"In the UK, nine out of ten women who have been sexually assaulted or raped do not go to the police. There are several reasons for this but one of their main concerns is that they do not want the most intimate details of their personal lives exposed and interrogated in the court room. It is unsurprising then that students in Cambridge also tend not to report incidents of sexual assault to the police.
The fact that many young women feel unable to report sexual assault to the police does not take away the duty of care the Collegiate University has for its students – a fact that was recognised by the change in University policy in 2015 concerning sexual misconduct. Like many others, Murray Edwards College strongly supported the change in policy and the subsequent procedures put in place for investigation and disciplinary action.
When our own students have been harassed or raped, we make sure the options available are clear to them – including the option to go to the police. However, if they don't want to go to the police, we advise them on the University's processes and procedures. In our experience, we have found that the Colleges of the alleged perpetrators respond in varied ways – some take the matter seriously, others do not. As such, we believe it is preferable to use the University's procedures because of the expertise now available with the appointment of a specialist staff member to handle the process, and for reasons of fairness.
In setting out options, we do have to make it clear the University does not have the right or the resources to undertake a criminal investigation – and students must understand that from the outset. We are also well aware that when a criminal process is underway, action by the University should in no way obstruct or make difficult the proper progress of a criminal case.

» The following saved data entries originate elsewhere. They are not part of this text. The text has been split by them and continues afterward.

ScSeO3Cl (P21/m)

ScSeO3Cl was modelled from ScSeO3F (P-1) by replacing F by Cl.

How was it computed?
r2SCAN: meta-GGA DFT (our DFT code), gave the structure
HSE06: hybrid DFT (our DFT code), at the r2SCAN geometry
PBEsol: plane-wave DFT (our DFT code), relaxed for itself

Computing times, on virtual CPUs of a shared Intel Xeon server
Method | k-points | One run
r2SCAN (our DFT code) | 7×4×4 | 2.2 min on 1 CPU
PBEsol (our DFT code) | 7×4×4 | 2.4 min on 1 CPU
MVS (VASP) | 7×4×4 | not given
HSE06 (our DFT code) | 4×3×2 | 2.4 min on 1 CPU
DD-r2SCANH (our DFT code) | 4×3×2 | 3.4 min on 1 CPU
HSE06+BSE (VASP) | 5×4×3 | not given
One run is the wall time to compute the 12-atom cell from scratch, at fixed geometry with those k-points, plus any analysis of its bands, orbitals and charges, which differs between methods. One run of DD-r2SCANH (our DFT code) leaves out the run for its permittivity. The time of a method with +BSE in its name includes its semilocal bands and screening, but not the run whose gap it borrows.

The cell's proportions changed by 26% as it relaxed.

Where are the atoms?
{"space_group": "P21/m (No. 11)", "abc_angstrom": [5.073, 6.612, 6.265], "angles": [90, 95.97, 90], "sites": [["O", "4f", 0.0429, 0.0689, 0.1764], ["O", "2e", 0.0651, 0.75, 0.4636], ["Cl", "2e", 0.5271, 0.75, 0.1352], ["Sc", "2e", 0.0291, 0.75, 0.1245], ["Se", "2e", 0.1601, 0.25, 0.3603]]}

Sc has 2 Cl at 2.52 to 2.55 and 5 O at 2.11 to 2.23 Å; Se has 3 O at 1.67 to 1.72 Å.

What does the calculation predict?
Property | r2SCAN | HSE06 | PBEsol
Band gap (eV) | 4.42 | 5.63 | 3.95
Formation energy (eV/atom) | −2.072 | n/a | −1.956
Volume per atom (Å³) | 17.42 | n/a | 17.16
Mean static permittivity | 10.1 | n/a | 11.0
Bulk modulus (GPa) | n/a | n/a | 59
Harmonic-mean electron mass (m_e) | 1.631 | n/a | n/a

In r2SCAN the gap is indirect; the valence edge is mainly O p and Cl p; the conduction edge is mainly Sc d. Excitons were added by the Bethe-Salpeter equation (HSE06+BSE, in VASP), on PBEsol bands moved rigidly to the gap of HSE06. In tests, such excitons' binding energies lay up to 35% above those of published calculations. The ions are held still. In a polar crystal their screening weakens the real binding, at times severalfold if it is well under 1 eV. The equation's k-mesh and limited bands can put its refractive index 5% off, or 10% near the absorption edge. HSE06's gap is often 1 to 3 eV too narrow in a wide-gap crystal, and about 1 eV in a thin film, which puts the excitons too low by as much, and an index up to 15% too high. In HSE06+BSE, the lowest direct exciton's binding energy is 1.19 eV, the lowest bright exciton's energy is 4.60 eV and the mean refractive index at 589 nm is 2.04. The binding energy counts from the smallest direct gap, and that exciton is bright.

What is known of its stability?
At 0 K, r2SCAN finds no imaginary vibration at the zone centre.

Some argue that because the University is often unable to deliver evidence that is beyond reasonable doubt, it should not investigate allegations of sexual misconduct or take any action at all. We believe this is quite wrong. Other universities in the UK use the standard of proof to be 'on the balance of probabilities' and this should be the case for the University of Cambridge too. It's true the University cannot use the same processes that a criminal investigation would use – nor can they issue the same sanctions. However, the University can take forward disciplinary investigations and sanctions – and as such, it is entirely appropriate that the standard of proof is 'on the balance of probabilities' in such cases.
Some are concerned that alleged perpetrators will have their lives ruined unjustifiably because certain types of evidence may not be available to the University – or simply that it's one person's word against another. We believe this concern is misplaced. The Discipline Committee (if instructed) will use their considerable skills and experience to judge whether there is enough evidence to come to a decision on the incident and what (if any) action needs to be taken. We must rely on the Committee to make a wise decision. Of course, if there are concerns, there is also an Appeals Process available.
To conclude: Murray Edwards College welcomes the revised Student Disciplinary Framework, including a much clearer description of the rules of behaviour, especially concerning sexual misconduct. We welcome the simplification of the structures and we welcome the change in the standard of proof definition."